A while back, a parent asked me an important question.  "What kind of active learning opportunities do you provide?"  At the time, my instinct was to feel a little defensive.  My class is pretty fun, but we were covering some somewhat dry content that week.  And I was not on my best game.

Once I got over the perceived insult, I thought a lot about that question.  What are the ways I provide active learning that engages each student?  The discussion broadens when you think about work product - what are we asking students to produce that is engaging and meaningful?

These questions are so important that we must never stop asking them.  But it helps to think about some possible options, some tried and true ways to engage learners purposefully and meaningfully.  Here are a few that have been working for me lately:

Pear Deck - Pear Deck has been my go-to source for fun lessons and formative assessments.  My students even ask "Can we please have a Pear Deck today?"  In essence, Pear Deck allows the presenter to share information -slides, pictures, videos -  and ask questions that require a variety of different responses - numbers, text, drawing.  Teachers can share the responses with the class (which are pretty cool when there are numbers involved) or not, depending on the purpose.  It is a great way to give each student a voice, spark a lively conversation, practice writing skills, clarify thinking - you name it!  Pear Deck sends me weekly emails with data about the number of students engaged each week and the times each student participated.  Last week, I learned that 16 students engaged a total of 299 times - which would not be possible in a traditional classroom set up.

Drama - As the mom of a budding actor, I have grown to appreciate this performing art.  The benefits for the audience are one thing, but the actors themselves learn a great deal about their character and human nature in the process.  As a result, we act things out often.  Not simply confusing chapters in the book (see picture below), but confusing content in science, history and math.  Why did people volunteer to fight in the Civil War?  What does mitosis look like?  How can we find the average of our heights?  These questions require deep understanding, which is nearly impossible to obtain from simply reading the text book or listening in class.  Having students act out difficult concepts allows them to be engaged and invested, which supports their understanding in powerful ways.

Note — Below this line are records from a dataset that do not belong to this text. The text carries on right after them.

Neural-network predictions (not simulated directly):

Al2BiP [I-42d] was studied in ML-r2SCAN+rVV10, where its basal-plane hole effective mass equals 0.44 mₑ.
Ra4Ge3AmO12 [R-3m] was studied in ML-r2SCAN+U, where its basal-plane hole effective mass equals 6.5 mₑ.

| formula | space group | functional | predicted band gap [eV] |
|---|---|---|---|
| Zn3P2O6 | Pbam | ML-G0W0 with spin-orbit coupling | 5.85 |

Estimates, from a fitted model

For each compound: ML-estimated total thermal conductivity [W m⁻¹ K⁻¹]; ML-estimated volume per atom [Å³]; ML-estimated heat of formation [eV/atom]; ML-estimated Debye temperature θ_D [K]; ML-estimated highest Γ-point phonon frequency [cm⁻¹]
ScTi2HO6: 3.54 10.8 -3.1 580 1600
Na3SeO4F: 1.76 13.7 -1.9 351 950
Y2HgSe4 (Fd-3m): 1.27 28 -1.6 186 230
AlSb0.23As0.77: 21.5 24 -0.50 361 380
Li2Sb3I2Cl9: 0.473 29 -1.1 157 340
Ca4Ti3GeO12: 2.66 11.1 -3.2 630 800
cesium thallium selenide CsTlSe: 0.463 38 -0.8 107 140
SbSnV: 4.15 21 -0.15 252 250
iron lanthanum ytterbium oxide Fe4LaYb3O10: 3.45 12.2 -2.7 407 660
cubic potassium strontium fluoride KSrF3 (Pm-3m, no. 221): 3.04 19.0 -3.7 336 340
praseodymium zirconium antimonide Pr0.09Zr1.91Sb: 4.67 23 -0.8 258 250
Nd2Tl3SbTe6: 0.53 34 -0.8 156 150
dysprosium bismuth telluride DyBiTe: 13.8 29 -1.1 193 140
AuCl5O14: 1.76 15.2 -0.07 198 1300
B2Si2O7: 8.4 10.9 -2.9 703 1400
Cd0.8Sr0.2F2: 1.54 13.5 -2.8 320 390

Build Things - I am not particularly good with my hands, but nothing gets a class excited about learning quite like the opportunity to create things.  Models, machines, inventions - it really doesn't matter.  Building stimulates thinking, creativity and movement.  Messy, but fun!

Engagement matters.  Students need to participate actively in their own learning if it is to have meaning and value.  Our world requires thinkers and do-ers and the beauty of actively engaging students is that they learn to become both.


  1. Thank you for the new tool to investigate - pear deck - and the fact that you model professionalism and a growth mindset!